Time has an interesting article that explains how the largest US corporations have been the biggest beneficiaries of the Great Recession:
The big winners of the recent Great Recession have been the largest U.S. corporations. This isn’t simply because they are greedy and rapacious, or because they can steamroller everything in their path. Rather, it reflects the fact that they are in a position to use the recession as a positive opportunity to restructure and become more efficient, while government, small businesses and most American households are forced by circumstances to play defense.

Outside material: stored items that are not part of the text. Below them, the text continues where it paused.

F13 0.00049 0.00158 0.00012
F14 0.00019 -0.00152 0.00131
F15 0.00023 -0.00048 -0.00152
F16 -0.00030 -0.00054 -0.00107
F17 0.00038 -0.00115 -0.00203
F18 0.00088 0.00225 -0.00310
F19 -0.00018 -0.00001 -0.00028
F20 -0.00003 0.00157 -0.00036
F21 0.00104 0.00342 -0.00338
F22 -0.00041 -0.00091 0.00009
F23 -0.00123 0.00556 -0.00123
F24 -0.00043 -0.01030 -0.00160
F25 0.00407 0.00216 -0.00255
F26 -0.00127 -0.00245 -0.00096
F27 0.00020 -0.00257 0.00221
F28 -0.00182 0.00686 0.00091
Mg1 -0.00049 -0.00211 0.00236
Mg2 0.00000 0.00068 0.00086
Mg3 0.00006 0.00543 -0.00295
Mg4 0.00092 0.01233 -0.04957
Mg5 0.00084 -0.00468 0.00292
Mg6 0.00047 0.00540 0.00134
Mg7 -0.00849 -0.00167 -0.02298
Mg8 0.00320 0.00883 -0.02141
Mg9 0.00053 0.00269 0.00454
Mg10 -0.00101 -0.00049 0.00250
Sn1 -0.00060 -0.00165 0.00797
Sn2 -0.00200 0.00125 0.00522
Sn3 -0.00028 0.00331 -0.00556
Sn4 0.00055 -0.00301 -0.00276
Sn5 0.00151 0.00327 0.00066
Sn6 0.00143 -0.00219 0.00095
Sn7 -0.00244 -0.00206 0.00650
Sn8 -0.00277 -0.00076 0.00707

F8 moved by 0.01500 -0.00002 0.00004
O1 -0.00177 0.00138 -0.00104
O2 -0.00264 -0.00224 -0.00007
O3 -0.00216 -0.00256 -0.00319
O4 0.00153 0.00339 -0.00112
F1 -0.00043 0.00245 -0.00443
F2 0.00432 0.00174 0.00471
F3 0.00105 -0.00751 0.00401
F4 0.01643 -0.01789 -0.01348
F5 0.00021 -0.00067 -0.00026
F6 0.00115 0.00021 -0.00009
F7 0.03053 0.00238 0.00053
F8 -0.10528 0.05142 0.00640
F9 0.00186 -0.00056 -0.00630
F10 0.00249 0.00293 0.00662
F11 0.00000 -0.00031 0.00060
F12 0.00136 -0.00095 -0.00080
F13 -0.00260 -0.00467 0.00165
F14 -0.00035 0.00239 0.00083
F15 0.00018 -0.00049 -0.00010
F16 -0.00025 -0.00074 0.00059
F17 -0.00010 -0.00018 -0.00138
F18 0.00045 -0.00041 0.00082
F19 -0.00016 -0.00087 -0.00063
F20 -0.00017 -0.00021 0.00022
F21 0.00133 0.00211 -0.00070
F22 -0.00030 -0.00132 0.00142
F23 0.00040 -0.00050 -0.00031
F24 0.00096 -0.00155 -0.00028
F25 0.00429 0.00272 -0.00083
F26 -0.00073 -0.00221 0.00050
F27 -0.00159 0.00139 0.00110
F28 0.00453 0.00188 -0.00061
Mg1 -0.00083 0.00116 -0.00044
Mg2 0.00082 0.00060 -0.00028
Mg3 0.01364 -0.00327 -0.00184
Mg4 -0.00612 -0.00008 -0.00007
Mg5 0.00224 -0.00024 -0.00153
Mg6 -0.00373 -0.00084 0.00267
Mg7 0.01734 -0.01586 -0.00675
Mg8 0.02537 -0.01027 0.00805
Mg9 0.00055 0.00251 0.00116
Mg10 -0.00104 -0.00029 -0.00048
Sn1 -0.00064 -0.00170 0.00354
Sn2 -0.00164 0.00158 0.00060
Sn3 0.00036 0.00142 -0.00059
Sn4 0.00122 -0.00158 0.00104
Sn5 0.00124 0.00223 -0.00022
Sn6 0.00122 -0.00079 -0.00011
Sn7 -0.00140 -0.00046 0.00185
Sn8 -0.00308 -0.00469 -0.00100

F8 moved by -0.01500 0.00002 -0.00004
O1 -0.00171 0.00153 -0.00095
O2 -0.00270 -0.00185 -0.00010
O3 -0.00284 -0.00277 -0.00324
O4 0.00220 0.00317 -0.00113
F1 0.00058 -0.00293 0.00487
F2 -0.00430 -0.00137 -0.00515
F3 -0.00137 0.00824 -0.00442
F4 -0.01666 0.01676 0.01403
F5 0.00028 -0.00071 -0.00042
F6 0.00092 -0.00005 -0.00028
F7 -0.02935 -0.00141 -0.00017
F8 0.10370 -0.05216 -0.00868
F9 -0.00034 0.00000 0.00619
F10 -0.00112 0.00001 -0.00501
F11 0.00010 -0.00018 0.00064
F12 0.00126 -0.00099 -0.00080
F13 0.00207 0.00529 -0.00317
F14 0.00017 -0.00129 -0.00128
F15 0.00031 -0.00037 -0.00010
F16 -0.00036 -0.00060 0.00053
F17 0.00126 0.00000 0.00115
F18 -0.00008 0.00026 -0.00086
F19 -0.00020 0.00081 0.00043
F20 -0.00005 0.00075 -0.00036
F21 0.00127 0.00227 -0.00122
F22 -0.00042 -0.00108 0.00124
F23 -0.00032 -0.00050 -0.00044
F24 -0.00130 0.00109 0.00053
F25 0.00436 0.00270 -0.00100
F26 -0.00054 -0.00224 0.00057
F27 0.00087 -0.00152 0.00015
F28 -0.00348 -0.00276 0.00173
Mg1 0.00020 -0.00020 0.00000
Mg2 -0.00094 -0.00022 -0.00039
Mg3 -0.01340 0.00333 0.00264
Mg4 0.00602 -0.00037 0.00149
Mg5 -0.00163 0.00001 0.00170
Mg6 0.00364 0.00086 -0.00289
Mg7 -0.01803 0.01554 0.00661
Mg8 -0.02252 0.01073 -0.00724
Mg9 0.00056 0.00241 0.00135
Mg10 -0.00104 -0.00026 -0.00043
Sn1 -0.00058 -0.00179 0.00391
Sn2 -0.00164 0.00171 0.00039
Sn3 0.00197 0.00028 -0.00081
Sn4 -0.00297 -0.00047 -0.00026
Sn5 0.00091 0.00174 -0.00037
Sn6 0.00184 -0.00131 0.00039
Sn7 -0.00328 0.00189 -0.00050
Sn8 -0.00127 -0.00197 0.00113

F8 moved by 0.00004 0.01500 0.00000
O1 -0.00108 0.00273 -0.00319
O2 -0.00291 -0.00021 0.00062
O3 -0.00239 -0.00367 -0.00239
O4 0.00155 0.00252 -0.00076
F1 0.00212 -0.00245 -0.00464
F2 0.00052 -0.00420 0.00050
F3 -0.00756 0.01419 -0.01037
F4 -0.01950 0.01053 0.01311
F5 0.00035 -0.00002 -0.00105
F6 0.00109 0.00046 0.00133
F7 -0.00081 -0.00365 -0.00018
F8 0.05265 -0.11084 -0.03083
F9 -0.00088 -0.00263 0.00555
F10 0.00094 -0.00076 0.00096
F11 0.00024 0.00034 0.00091
F12 0.00145 -0.00127 -0.00066
F13 -0.00060 0.01342 -0.00881
F14 0.00133 0.00508 0.00343
F15 0.00018 0.00012 0.00024
F16 -0.00024 -0.00012 0.00058
F17 0.00045 -0.00022 0.00254
F18 -0.00023 0.00021 -0.00192
F19 -0.00017 0.00203 0.00064
F20 -0.00004 0.00264 -0.00051
F21 0.00129 0.00176 -0.00078
F22 -0.00055 -0.00047 0.00102
F23 -0.00006 0.00119 -0.00102
F24 -0.00243 0.00334 0.00100
F25 0.00428 0.00277 -0.00085
F26 -0.00070 -0.00248 0.00055
F27 0.00525 0.01348 0.00494
F28 0.00123 0.00242 -0.00180
Mg1 -0.00006 -0.00224 0.00070
Mg2 0.00014 -0.00268 -0.00273
Mg3 -0.00226 0.02071 0.01353
Mg4 0.00156 0.00334 0.00540
Mg5 -0.00119 -0.00277 0.00508
Mg6 0.00063 -0.00045 -0.00535
Mg7 -0.01659 0.03389 0.01070
Mg8 -0.00791 0.02110 -0.00034
Mg9 0.00054 0.00172 0.00146
Mg10 -0.00107 -0.00065 -0.00125
Sn1 -0.00058 -0.00145 0.00364
Sn2 -0.00147 0.00250 -0.00045
Sn3 -0.00014 -0.00751 -0.00071
Sn4 -0.00453 -0.01039 0.00315
Sn5 0.00151 -0.00015 -0.00081
Sn6 0.00142 -0.00235 0.00154
Sn7 -0.00289 0.00367 0.00007
Sn8 -0.00188 -0.00257 -0.00178

F8 moved by -0.00004 -0.01500 0.00000
O1 -0.00241 0.00018 0.00122
O2 -0.00244 -0.00388 -0.00076
O3 -0.00262 -0.00166 -0.00404
O4 0.00218 0.00403 -0.00150
F1 -0.00190 0.00191 0.00511
F2 -0.00046 0.00460 -0.00080
F3 0.00690 -0.01313 0.00971
F4 0.01944 -0.01129 -0.01249
F5 0.00014 -0.00137 0.00036
F6 0.00098 -0.00030 -0.00170
F7 0.00194 0.00421 0.00056
F8 -0.05030 0.10717 0.02982
F9 0.00237 0.00202 -0.00574
F10 0.00041 0.00367 0.00051
F11 -0.00015 -0.00082 0.00034
F12 0.00116 -0.00067 -0.00093
F13 0.00021 -0.01313 0.00757
F14 -0.00156 -0.00404 -0.00397
F15 0.00031 -0.00098 -0.00045
F16 -0.00038 -0.00122 0.00054
F17 0.00072 0.00006 -0.00277
F18 0.00059 -0.00037 0.00187
F19 -0.00019 -0.00209 -0.00085
F20 -0.00017 -0.00210 0.00036
F21 0.00130 0.00261 -0.00113
F22 -0.00017 -0.00194 0.00165
F23 0.00014 -0.00221 0.00027
F24 0.00209 -0.00382 -0.00074
F25 0.00437 0.00264 -0.00098
F26 -0.00057 -0.00196 0.00052
F27 -0.00585 -0.01333 -0.00356
F28 -0.00023 -0.00317 0.00289
Mg1 -0.00057 0.00320 -0.00112
Mg2 -0.00028 0.00305 0.00208
Mg3 0.00257 -0.02078 -0.01373
Mg4 -0.00163 -0.00365 -0.00411
Mg5 0.00177 0.00256 -0.00486
Mg6 -0.00070 0.00041 0.00512
Mg7 0.01436 -0.03284 -0.00985
Mg8 0.00823 -0.01925 -0.00014
Mg9 0.00057 0.00321 0.00105
Mg10 -0.00101 0.00010 0.00034
Sn1 -0.00064 -0.00203 0.00382
Sn2 -0.00181 0.00078 0.00144
Sn3 0.00242 0.00918 -0.00069
Sn4 0.00287 0.00837 -0.00242
Sn5 0.00065 0.00412 0.00019
Sn6 0.00163 0.00024 -0.00129
Sn7 -0.00179 -0.00226 0.00131
Sn8 -0.00247 -0.00405 0.00195

F8 moved by 0.00138 0.00004 0.01494
O1 -0.00127 0.00114 -0.00238
O2 -0.00255 -0.00225 -0.00103
O3 -0.00367 -0.00270 0.00144
O4 0.00121 0.00409 0.00186
F1 -0.00589 -0.00789 0.01068
F2 0.00637 0.00098 0.00576
F3 0.00329 -0.00832 -0.00141
F4 -0.01156 0.00978 -0.00022
F5 -0.00005 -0.00145 0.00133
F6 0.00097 0.00096 0.00205
F7 0.00379 0.00082 -0.00824
F8 -0.00164 -0.02518 -0.11986
F9 -0.00443 0.00095 0.01112
F10 0.00556 0.00356 0.01080
F11 0.00006 0.00016 0.00187
F12 0.00121 -0.00106 0.00064
F13 -0.00008 -0.01028 0.00108
F14 0.00107 0.00627 0.00039
F15 0.00022 -0.00007 0.00143
F16 -0.00027 -0.00050 0.00202
F17 -0.00015 0.00170 0.00343
F18 0.00047 -0.00153 0.00154
F19 -0.00023 0.00118 0.00020
F20 -0.00013 0.00019 0.00013
F21 0.00153 0.00090 0.00130
F22 -0.00027 -0.00160 0.00260
F23 -0.00019 -0.00254 -0.00183
F24 -0.00086 0.00103 -0.00071
F25 0.00454 0.00317 0.00053
F26 0.00001 -0.00199 0.00215
F27 0.00205 0.00738 0.00027
F28 0.00009 -0.00276 -0.00114
Mg1 -0.00047 0.00106 -0.00155
Mg2 0.00014 -0.00224 -0.00273
Mg3 -0.00020 0.01318 0.05056
Mg4 -0.00017 0.00516 0.00358
Mg5 0.00003 0.00521 -0.00146
Mg6 -0.00064 -0.00452 -0.00297
Mg7 -0.00402 0.00796 0.02061
Mg8 0.00967 -0.00055 0.02250
Mg9 0.00062 0.00201 -0.00168
Mg10 -0.00110 -0.00028 -0.00370
Sn1 -0.00064 -0.00170 -0.00013
Sn2 -0.00119 0.00223 -0.00475
Sn3 -0.00029 -0.00106 0.00247
Sn4 0.00072 0.00145 0.00528
Sn5 0.00121 0.00100 -0.00093
Sn6 0.00108 0.00037 -0.00101
Sn7 -0.00186 0.00295 -0.00630
Sn8 -0.00208 -0.00637 -0.00560

F8 moved by -0.00138 -0.00004 -0.01494
O1 -0.00221 0.00178 0.00036
O2 -0.00278 -0.00184 0.00084
O3 -0.00133 -0.00262 -0.00787
O4 0.00252 0.00246 -0.00412
F1 0.00628 0.00759 -0.01048
F2 -0.00651 -0.00062 -0.00623
F3 -0.00371 0.00905 0.00112
F4 0.01108 -0.01043 0.00125
F5 0.00053 0.00008 -0.00201
F6 0.00110 -0.00080 -0.00242
F7 -0.00263 -0.00021 0.00864
F8 0.00169 0.02643 0.12527
F9 0.00578 -0.00145 -0.01109
F10 -0.00404 -0.00062 -0.00908
F11 0.00004 -0.00065 -0.00063
F12 0.00141 -0.00088 -0.00225
F13 -0.00039 0.01073 -0.00259
F14 -0.00129 -0.00523 -0.00084
F15 0.00027 -0.00080 -0.00164
F16 -0.00034 -0.00083 -0.00091
F17 0.00134 -0.00192 -0.00367
F18 -0.00010 0.00139 -0.00157
F19 -0.00013 -0.00125 -0.00039
F20 -0.00008 0.00034 -0.00025
F21 0.00106 0.00349 -0.00322
F22 -0.00045 -0.00079 0.00006
F23 0.00028 0.00154 0.00112
F24 0.00053 -0.00153 0.00094
F25 0.00411 0.00225 -0.00236
F26 -0.00129 -0.00246 -0.00109
F27 -0.00274 -0.00746 0.00094
F28 0.00096 0.00202 0.00218
Mg1 -0.00017 -0.00010 0.00109
Mg2 -0.00027 0.00264 0.00205
Mg3 0.00084 -0.01566 -0.05580
Mg4 0.00005 -0.00559 -0.00239
Mg5 0.00060 -0.00549 0.00160
Mg6 0.00058 0.00455 0.00269
Mg7 0.00353 -0.00899 -0.02132
Mg8 -0.00896 0.00206 -0.02298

In every economic system, there have to be occasional corrective phases, where inefficient and uncompetitive businesses and services are eliminated, costs are lowered, and ground is cleared for new growth. But not every part of the economy is equally well positioned to do this. Government usually has to worry first about unemployment. It therefore tries to preserve current jobs and existing businesses, rather than focusing on restructuring government services to make them more effective or reforming social programs to lower their long-term costs. Most households and many small businesses give top priority to immediate concerns in a recession, because they have to respond to the short-term pain rather than the potential for long-term gain.
According to the article, the ways corporations have profited are:
- Reduced labor costs and increased productivity
- The ability to refinance debt at lower interest rates
- Continued increase in profits
- Large cash holdings
So apparently the recession has been a great excuse for large companies to fire people and increase their profit margins, they can borrow money at lower rates than ever while the average small business owner or individual can’t get credit, and their large cash holdings allow them to take advantage of numerous investment opportunities. It’s not easy to see why people are outraged that the government gave bailouts to large companies who are doing great anyways.